Phone: 860‑675‑2300.

Neighborhoods

Beginnings [1]

Often called the 'mother of towns,' because it formerly included land which has been divided into 9 other towns, Farmington was settled in 1640 by a party of colonists from Hartford, a year after Captain John Mason had been sent by the three river towns of Hartford, Wethersfield, and Windsor to explore the region then inhabited by the Tunxis Indians. Fiver years later, the settlement was incorporated and named Farmington, probably for the English Farmington in Gloucester, though the name may have been suggested by the occupation of the settlers.

After the American Revolution, the town entered upon a period of industrial activity which continued throughout the 18th and early 19th centuries. In 1802 and 1803, 15,000 yards of linen were manufactured, and 2,500 hats were made by Timothy Root's shop on Hatter's Lane; leather goods were being made in four shops, and muskets and buttons were being manufactured. Other industries were operated by clock-makers, silversmiths, goldsmiths and tinsmiths; candle-makers, carriage-builders and cabinet makers, whose products were shipped to the South and peddled through the States by Yankee peddlers. During this period the Farmington East India Company did a thriving shipping business, and the town became a prosperous mercantile center.

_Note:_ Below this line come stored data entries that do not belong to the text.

0.8771, 0.8761, 0.4881], ["O", 0.1084, 0.8218, 0.842], ["Hf", 0.7891, 0.775, 0.9271], ["Hf", 0.0987, 0.7522, 0.9089], ["O", 0.9412, 0.4332, 0.4971], ["O", 0.7028, 0.3931, 0.8883], ["O", 0.0242, 0.7762, 0.6649], ["Hf", 0.8049, 0.8363, 0.5637], ["Hf", 0.2341, 0.2572, 0.5719], ["O", 0.243, 0.8294, 0.5074], ["O", 0.8011, 0.6946, 0.7322], ["O", 0.3929, 0.3622, 0.7572], ["O", 0.2506, 0.4919, 0.9237], ["O", 0.9267, 0.7809, 0.881], ["Si", 0.273, 0.6183, 0.641], ["O", 0.6812, 0.9706, 0.5587], ["O", 0.5083, 0.5432, 0.5121], ["O", 0.3578, 0.3718, 0.9783], ["O", 0.0654, 0.0167, 0.5028], ["O", 0.4574, 0.9669, 0.5061], ["Hf", 0.6223, 0.5201, 0.8541], ["Hf", 0.6212, 0.2075, 0.6841], ["O", 0.1443, 0.6309, 0.6168], ["O", 0.1178, 0.5982, 0.8634], ["O", 0.371, 0.3718, 0.4779], ["O", 0.4834, 0.8009, 0.9481], ["Si", 0.3454, 0.1207, 0.8377], ["Hf", 0.6203, 0.231, 0.8694], ["O", 0.184, 0.5316, 0.7604], ["O", 0.8159, 0.4244, 0.973], ["O", 0.9819, 0.2141, 0.9452]]}, "structure_after_r2scan": {"lattice_angstrom": [[11.361, 0.0, 0.0], [0.0, 11.361, 0.0], [0.0, 0.0, 30.823]], "sites_fractional": [["Ge", 0.9798, 0.9739, 0.4569], ["Ge", 0.2759, 0.2632, 0.459], ["Ge", 0.0181, 0.5154, 0.4577], ["Ge", 0.2117, 0.7346, 0.463], ["Ge", 0.5162, 0.0177, 0.4554], ["Ge", 0.7318, 0.2238, 0.4667], ["Ge", 0.4737, 0.4882, 0.4596], ["Ge", 0.7717, 0.7708, 0.4636], ["Ge", 0.1295, 0.3729, 0.4155], ["Ge", 0.3762, 0.1249, 0.4117], ["Ge", 0.1164, 0.8665, 0.4113], ["Ge", 0.3661, 0.6318, 0.4173], ["Ge", 0.6282, 0.377, 0.4207], ["Ge", 0.8726, 0.1257, 0.417], ["Ge", 0.6289, 0.872, 0.4158], ["Ge", 0.8759, 0.6276, 0.416], ["Ge", 0.9999, 0.2501, 0.37], ["Ge", 0.2471, 0.9976, 0.3686], ["Ge", 0.9944, 0.7457, 0.3661], ["Ge", 0.2503, 0.5012, 0.3689], ["Ge", 0.5048, 0.254, 0.3692], ["Ge", 0.7503, 0.0002, 0.3689], ["Ge", 0.4984, 0.7495, 0.37], ["Ge", 0.7493, 0.4997, 0.3708], ["Ge", 0.125, 0.125, 0.3225], ["Ge", 0.375, 0.375, 0.3225], ["Ge", 0.125, 0.625, 0.3225], ["Ge", 0.375, 0.875, 0.3225], ["Ge", 0.625, 0.125, 0.3225], ["Ge", 0.875, 0.375, 0.3225], ["Ge", 0.625, 0.625, 0.3225], ["Ge", 0.875, 0.875, 0.3225], ["Ge", 0.0, 0.0, 0.2764], ["Ge", 0.25, 0.25, 0.2764], ["Ge", 0.0, 0.5, 0.2764], ["Ge", 0.25, 0.75, 0.2764], ["Ge", 0.5, 0.0, 0.2764], ["Ge", 0.75, 0.25, 0.2764], ["Ge", 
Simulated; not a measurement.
{"property": "nucleation of a metal on a surface: a small cluster, flat against heaped", "metal": "W", "atoms": 4, "substrate": "Ag(111)", "series": ["W clusters on Ag(111), by the number of atoms", "Clusters of 4 atoms on Ag(111), by the metal", "Clusters of 4 W atoms, by the substrate"], "slab": "The slab was cut from the bulk crystal, and its lowest 32 atoms are held. Its cell has 64 atoms.", "method": "Plane-wave PAW DFT, with a dipole correction, a 3×3 k-mesh and 0.15 eV of Gaussian smearing, from which the energies are extrapolated to none. r²SCAN+rVV10 (cutoff 450 eV) chose the structures. RPBE (420 eV) and PBEsol (420 eV) relaxed those again wherever they give a value, with no wider search. Each of these has its own lattice constant. In the DFT code each final energy had a search for lower electronic states with collinear spins, which doesn't try every magnetic order. There is no spin–orbit, zero-point or thermal term, and no vibrations were calculated. The free atom is in each method's lowest state, which needn't be the real atom's.", "search": "The learned potentials PET-MAD-S v1.6.0 and PET-OMat-S v1.0.0 (with D3) relaxed 200 random, grown and altered starts, and any that split or came within 4.3 Å of its periodic image was dropped. r²SCAN+rVV10 at 450 eV on a 2×2 k-mesh shifted off Γ began to relax 11 of their low structures, and went on with 4, of which 3 had the full settings. A potential also chose some of the relaxations' steps, but every structure here ends on DFT's own forces (at most 0.06 eV/Å, or 0.08 in the other relaxed methods).", "definitions": "A cluster is heaped if an atom sits on top of others, or stands over 1.2 Å above one and clearly further from the slab, so an upright one counts. Any other is called flat, and can be tilted, puckered or even three-dimensional. Either may be a saddle. One under which a bond of the slab has parted counts apart, as reacted. Reactions, alloying and defects weren't searched for. But for their difference, the energies are of the lower of flat and heaped, and a positive binding is a gain.", "known_errors": "This method missed our own marks against measurements. In r²SCAN+rVV10, dimers' binding on metals had a median error of 47% (0.09 eV; always guessing the measured median gives 34%), too strong in 6 of 14, with the right sign in 10 of 11 changes over 0.1 eV. Lone atoms' binding, nearly all on metals, had a median error of 26% (0.53 eV; always guessing the measured median gives 15%), too strong in 21 of 26, with the right sign in 48 of 62 changes over 0.1 eV. Whether the flat cluster of six is the lower gave the observed wetting in 50 of 59 pairs, and wrongly said 'wets' in 9 and 'does not wet' in 0, while guessing that metals alone are wetted gets 50. No nitride, silica or passivated face was among these. A search of twice the effort from another seed, on 25 random pairs of this sort, ended over 0.1 eV lower for 8 of 129 structures and as much higher for 1 (by at most 1.2 eV, or 11% of that one's binding against free atoms). It found 6 forms that the first hadn't, and missed 3. With a denser mesh (and a metal one layer thicker) or a wider sheet, the binding per atom of 12 clusters of four against free atoms moved by at most 0.09 eV (2%). Heaped less flat moved by at most 0.11 eV (10% of its mean size), but for one case whose new search missed the lowest heap, by 2.0 eV.", "doubts": ["Some of these results are doubtful; see the notes after them."], "energies_eV": {"heaped less flat, for the whole cluster (positive if flat is lower)": {"r²SCAN+rVV10": 0.23, "RPBE": -0.13, "PBEsol": 0.27}, "binding per atom, against lone adatoms": {"r²SCAN+rVV10": 2.64, "RPBE": 2.76, "PBEsol": 3.19}, "binding of the last atom, against a lone adatom": {"r²SCAN+rVV10": 3.36, "RPBE": 3.47, "PBEsol": 3.88}, "energy per atom over the bulk metal": {"r²SCAN+rVV10": 3.37, "RPBE": 3.04, "PBEsol": 3.21}, "binding per atom, against free atoms": {"r²SCAN+rVV10": 4.98, "RPBE": 4.61, "PBEsol": 5.93}, "binding against two clusters, of 2 and 2 atoms": {"r²SCAN+rVV10": 4.22, "RPBE": 4.04, "PBEsol": 4.24}}, "agreement_on_the_sign": {"heaped less flat, for the whole cluster (positive if flat is lower)": "the methods disagree", "binding per atom, against lone adatoms": "all 3 methods agree"}, "structures_in_r²SCAN+rVV10": {"surface_cell_ang": [[11.53, 0.0], [5.77, 9.99]], "flat": {"shape": "planar", "raised_atoms": 0, "distances_between_neighbours_ang": [2.35, 2.35, 2.35, 2.35, 2.74], "each_atom's_nearest_in_the_slab_ang": ["Ag 2.77, Ag 2.78", "Ag 2.80, Ag 2.84, Ag 2.93", "Ag 2.81, Ag 2.88, Ag 2.89", "Ag 2.80, Ag 2.84, Ag 2.93"], "heights_over_the_clean_slab's_highest_atom_but_H_ang": [2.31, 2.21, 2.3, 2.21], "largest_move_of_a_slab_atom_but_H_ang": 0.2, "bader_charge_e": 0.78, "atoms'_Hirshfeld_moments_muB": [-0.5, 0.5, -0.5, 0.5], "moment_of_the_cell_muB": 0.1, "work_function_eV": 4.08, "binding_within_the_cluster_lifted_off_and_frozen_eV": 12.99, "binding_of_that_frozen_cluster_to_the_slab_eV": 6.95, "distance_to_its_periodic_image_ang": 8.4, "atoms_from_its_middle_ang": ["W 1.65 -0.96 0.05", "W 0.69 1.18 -0.04", "W -1.65 0.96 0.04", "W -0.69 -1.18 -0.05"], "nearest_slab_atoms_ang": ["Ag 0.89 -2.27 -2.27", "Ag 2.42 0.37 -2.26", "Ag -2.04 -2.24 -2.26", "Ag 0.92 2.89 -2.26", "Ag -0.53 0.31 -2.46", "Ag -3.41 0.30 -2.15", "Ag -1.95 2.81 -2.15", "Ag 3.73 -2.15 -2.15"]}, "heaped": {"shape": "three-dimensional", "raised_atoms": 1, "distances_between_neighbours_ang": [2.4, 2.4, 2.4, 2.46, 2.46, 2.46], "each_atom's_nearest_in_the_slab_ang": ["Ag 2.76, Ag 2.85, Ag 3.04, Ag 3.08", "Ag 4.52", "Ag 2.76, Ag 2.85, Ag 3.04, Ag 3.09", "Ag 2.76, Ag 2.85, Ag 3.04, Ag 3.08"], "heights_over_the_clean_slab's_highest_atom_but_H_ang": [2.17, 4.2, 2.17, 2.17], "largest_move_of_a_slab_atom_but_H_ang": 0.33, "bader_charge_e": 0.95, "atoms'_Hirshfeld_moments_muB": [0.0, 0.0, 0.0, 0.0], "moment_of_the_cell_muB": 0.0, "work_function_eV": 3.53, "binding_within_the_cluster_lifted_off_and_frozen_eV": 13.17, "binding_of_that_frozen_cluster_to_the_slab_eV": 6.53, "distance_to_its_periodic_image_ang": 9.5, "atoms_from_its_middle_ang": ["W 0.72 1.19 -0.51", "W 0.00 0.00 1.52", "W -1.39 0.03 -0.51", "W 0.67 -1.22 -0.51"], "nearest_slab_atoms_ang": ["Ag 1.49 2.60 -2.75", "Ag -2.99 -0.01 -2.75", "Ag 1.51 -2.59 -2.75", "Ag 0.00 0.00 -3.00", "Ag -1.40 2.44 -2.36", "Ag -1.41 -2.44 -2.36", "Ag 2.82 0.00 -2.36"]}}, "lone_adatom": {"binding_against_the_free_atom_eV": {"r²SCAN+rVV10": 2.35, "RPBE": 1.85, "PBEsol": 2.74}, "in_r²SCAN+rVV10": {"each_atom's_nearest_in_the_slab_ang": ["Ag 2.75, Ag 2.75, Ag 2.76"], "heights_over_the_clean_slab's_highest_atom_but_H_ang": [2.12], "largest_move_of_a_slab_atom_but_H_ang": 0.07, "bader_charge_e": 0.25, "atoms'_Hirshfeld_moments_muB": [4.4], "moment_of_the_cell_muB": 5.1, "work_function_eV": 4.18}}, "free_atom's_unpaired_electrons": {"r²SCAN+rVV10": 6.0, "RPBE": 6.0, "PBEsol": 6.0}, "bulk_metal_cohesive_energy_eV": {"r²SCAN+rVV10": 8.35, "RPBE": 7.65, "PBEsol": 9.14}, "clean_slab_in_r²SCAN+rVV10": {"work_function_eV": 4.53}, "other_runs": "Those of the lone adatom, the clean slab and the other references are in this pair's record of two atoms, and each smaller cluster's in its own.", "notes_on_the_results": {"doubts": ["With 3 W a reacted structure lies lower in r²SCAN+rVV10, so the intact ones that the energies use are only metastable."]}, "run_times": ["search for a cluster's structures on the learned potential PET-MAD-S v1.6.0 (68 atoms): 358 s on 8 vCPUs (AMD EPYC).", "search for a cluster's structures on the learned potential PET-OMat-S v1.0.0 (68 atoms): 274 s on 8 vCPUs (AMD EPYC).", "r²SCAN+rVV10 points of a first look at a cluster (first steps chosen on PET-MAD-S v1.6.0, corrected to them), in the DFT code, 6 runs (68 atoms): 333 to 1,538 s each on 8 vCPUs (AMD EPYC, Intel Xeon).", "r²SCAN+rVV10 points of a first look at a cluster (first steps chosen on PET-OMat-S v1.0.0, corrected to them), in the DFT code, 5 runs (68 atoms): 374 to 1,328 s each on 8 vCPUs (AMD EPYC, Intel Xeon).", "r²SCAN+rVV10 points that relax a cluster, with the search for lower states (first steps chosen on PET-OMat-S v1.0.0, corrected to them), in the DFT code (68 atoms): 1,595 s on 16 vCPUs (Intel Xeon).", "r²SCAN+rVV10 points that relax a cluster, with the search for lower states (first steps chosen on PET-MAD-S v1.6.0, corrected to them), in the DFT code, 2 runs (68 atoms): 577 to 1,194 s each on 16 vCPUs (AMD EPYC).", "RPBE points that relax a cluster, with the search for lower states (first steps chosen on PET-OMat-S v1.0.0, corrected to them), in the DFT code (68 atoms): 790 s on 16 vCPUs (AMD EPYC).", "PBEsol points that relax a cluster, with the search for lower states (first steps chosen on PET-OMat-S v1.0.0, corrected to them), in the DFT code (68 atoms): 348 s on 16 vCPUs (AMD EPYC).", "r²SCAN+rVV10 single points of a cluster lifted off its slab, with the search for lower states, in the DFT code, 2 runs (4 atoms): 326 to 540 s each on 8 vCPUs (AMD EPYC 9755).", "RPBE points that relax a cluster, with the search for lower states (first steps chosen on PET-MAD-S v1.6.0, corrected to them), in the DFT code (68 atoms): 507 s on 16 vCPUs (AMD EPYC).", "PBEsol points that relax a cluster, with the search for lower states (first steps chosen on PET-MAD-S v1.6.0, corrected to them), in the DFT code (68 atoms): 294 s on 16 vCPUs (AMD EPYC)."]}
{"title": "an adsorbed NbOCl₂ taking Cl from the terrace, and leaving as NbOCl₃, on Nb(110) with 1 Cl on the cell's terrace", "sort": "a metal adatom's uptake of a ligand, and its desorption", "process": "chemical etching, by neutral molecules or atoms in a vacuum, with no ions, light or solvent", "equation": "*NbOCl₂ + *Cl → NbOCl₃(g)", "notation": "A star marks an atom or group that is bound to the metal, and (g) one molecule in the gas. The adatom is written with every ligand that touches it, whether or not that also touches the terrace.", "surface": "Nb(110), with one Nb adatom as *NbOCl₂, and 1 further Cl on the terrace in each cell (0.8 per nm²). A learned potential relaxed 240 arrangements, and DFT 3 of the lowest that have just those ligands on the adatom, a further Cl near it and a whole terrace. The lowest that kept those ligands and the terrace in DFT is used, and another form may be lower.", "series": [{"series": "A metal's adatom takes a ligand from the terrace and desorbs (the element that it takes: Cl; the atoms of that element that it already has: 2; its other ligands, which are O atoms: 1; the atoms of that element on the cell's terrace: 1)", "what_changes": "the metal and its face", "here": "Nb on Nb(110)"}, {"series": "A metal's adatom takes a ligand from the terrace and desorbs (the metal and its face: Nb on Nb(110); the atoms of that element that it already has: 2; its other ligands, which are O atoms: 1; the atoms of that element on the cell's terrace: 1)", "what_changes": "the element that it takes", "here": "Cl"}, {"series": "A metal's adatom takes a ligand from the terrace and desorbs (the metal and its face: Nb on Nb(110); the element that it takes: Cl; its other ligands, which are O atoms: 1; the atoms of that element on the cell's terrace: 1)", "what_changes": "the atoms of that element that it already has", "here": 2}, {"series": "A metal's adatom takes a ligand from the terrace and desorbs (the metal and its face: Nb on Nb(110); the element that it takes: Cl; the atoms of that element that it already has: 2; the atoms of that element on the cell's terrace: 1)", "what_changes": "its other ligands, which are O atoms", "here": 1}, {"series": "A metal's adatom takes a ligand from the terrace and desorbs (the metal and its face: Nb on Nb(110); the element that it takes: Cl; the atoms of that element that it already has: 2; its other ligands, which are O atoms: 1)", "what_changes": "the atoms of that element on the cell's terrace", "here": 1}], "method": {"slab": "The slab was cut from the bulk crystal, with 4 atomic layers. The lowest 2 are held at the bulk's places. For this record DFT relaxed all but the 32 held atoms of the slab's 69 (Nb₆₅OCl₃), in a periodic cell of 11.41 by 11.41 Å at 109° (1.23 nm²) that is 22.5 Å high.", "dft": "Plane-wave PAW DFT, with a cutoff of 540 eV (around which the plane waves fade out), a 3×3 mesh of k-points centred on Γ, Gaussian smearing of 0.2 eV and a dipole correction. Each gas is one molecule in a box, at the same cutoff. Structures were converged on r²SCAN+rVV10's own forces, to 0.03 eV/Å unless a doubt says otherwise, by our optimiser, in which a learned potential only chooses the next point. Each energy is then a single point with a search for lower electronic states, magnetic ones included. The values in rev-vdW-DF2 and RPBE are such single points on r²SCAN+rVV10's structures, and not those methods' own minima or saddles. RPBE has no dispersion term, so can put a state that dispersion binds, as it does a large adsorbed molecule, far too high.", "search": "Paths were searched with the potential PET-MAD (PET-MAD-S 1.6, learned from r²SCAN without spin), with D3(BJ) added. From 2 choices of reacting atoms it relaxed 97 poses with the bonds half made, tried to climb from 4 of them to saddles, and drove the bonds from 26 other starts, and found 1 path. The choices were of these sorts: with Cl pulled along the terrace; with Cl pulled off the terrace. 2 of the lowest paths were then tried in DFT. The record gives the lowest, preferring those without side reactions. Each saddle has a negative curvature in DFT, and was followed down on both sides. A lower path, or another reaction altogether, may exist. Beside those counts, a second search from 22 new starts, with another learned potential, offered DFT one further path.", "zero_point_terms": "They are harmonic, from the vibrations of 10 atoms at and around the reacting bonds, with all the others held.", "warnings": "The optimiser's points go through the program's interface for dynamics, which can warn of a trajectory's energy whenever the search jumps to an unrelated structure. A real change of electronic state at a given structure shows against its single point, and is then listed as a doubt."}, "known_errors": ["This sort of step hasn't been checked against measurements. In a related check of 14 measured bonds of H, O, Cl and I atoms to metals, r²SCAN+rVV10 overbound by a mean 12% (28% in the four with a halogen), where RPBE erred by 5%.", "In six such steps whose site and path were searched again, from other seeds and harder, the barrier moved by a mean 0.08 eV (14%). It fell by about 0.2 eV in two, both in a layer, though one of those saddles proved to be another motion's. Of 82 that were searched at the two lowest coverages, 12 had barriers over 0.3 eV apart (60% of the mean barrier), though their energies to the gas agreed within that. In one, where they were 1.0 eV apart, the ligand came from different sides, since only one starting arrangement is searched for paths.", "Energies are electronic ones, extrapolated to no smearing, with no zero-point, thermal or entropy terms and no spin–orbit coupling. They hold for this slab and coverage, and the slab's size wasn't varied for this case.", "The adatom stands for one that a step edge, an ion or earlier etching has supplied, and the cost of making it isn't included. Real metals often etch through a thicker reacted layer, or as dimers and trimers, which weren't calculated."], "reacting_bonds": {"mechanism_searched": "The adatom binds one more Cl, which may also stay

The opening of the Farmington Canal through this section in 1828 brought increased trade and prosperity to the town, which continued until 1848 when the waterway was closed because of landslides. By 1935 commercial activity in Farmington included only small local stores and wayside tea rooms, with principal industries being dairying and agriculture.

  1. Workers of the Federal Writers' Project, Works Progress Administration, Connecticut: A Guide to its Roads, Lore and People, Houghton Mifflin Company, Boston, 1938.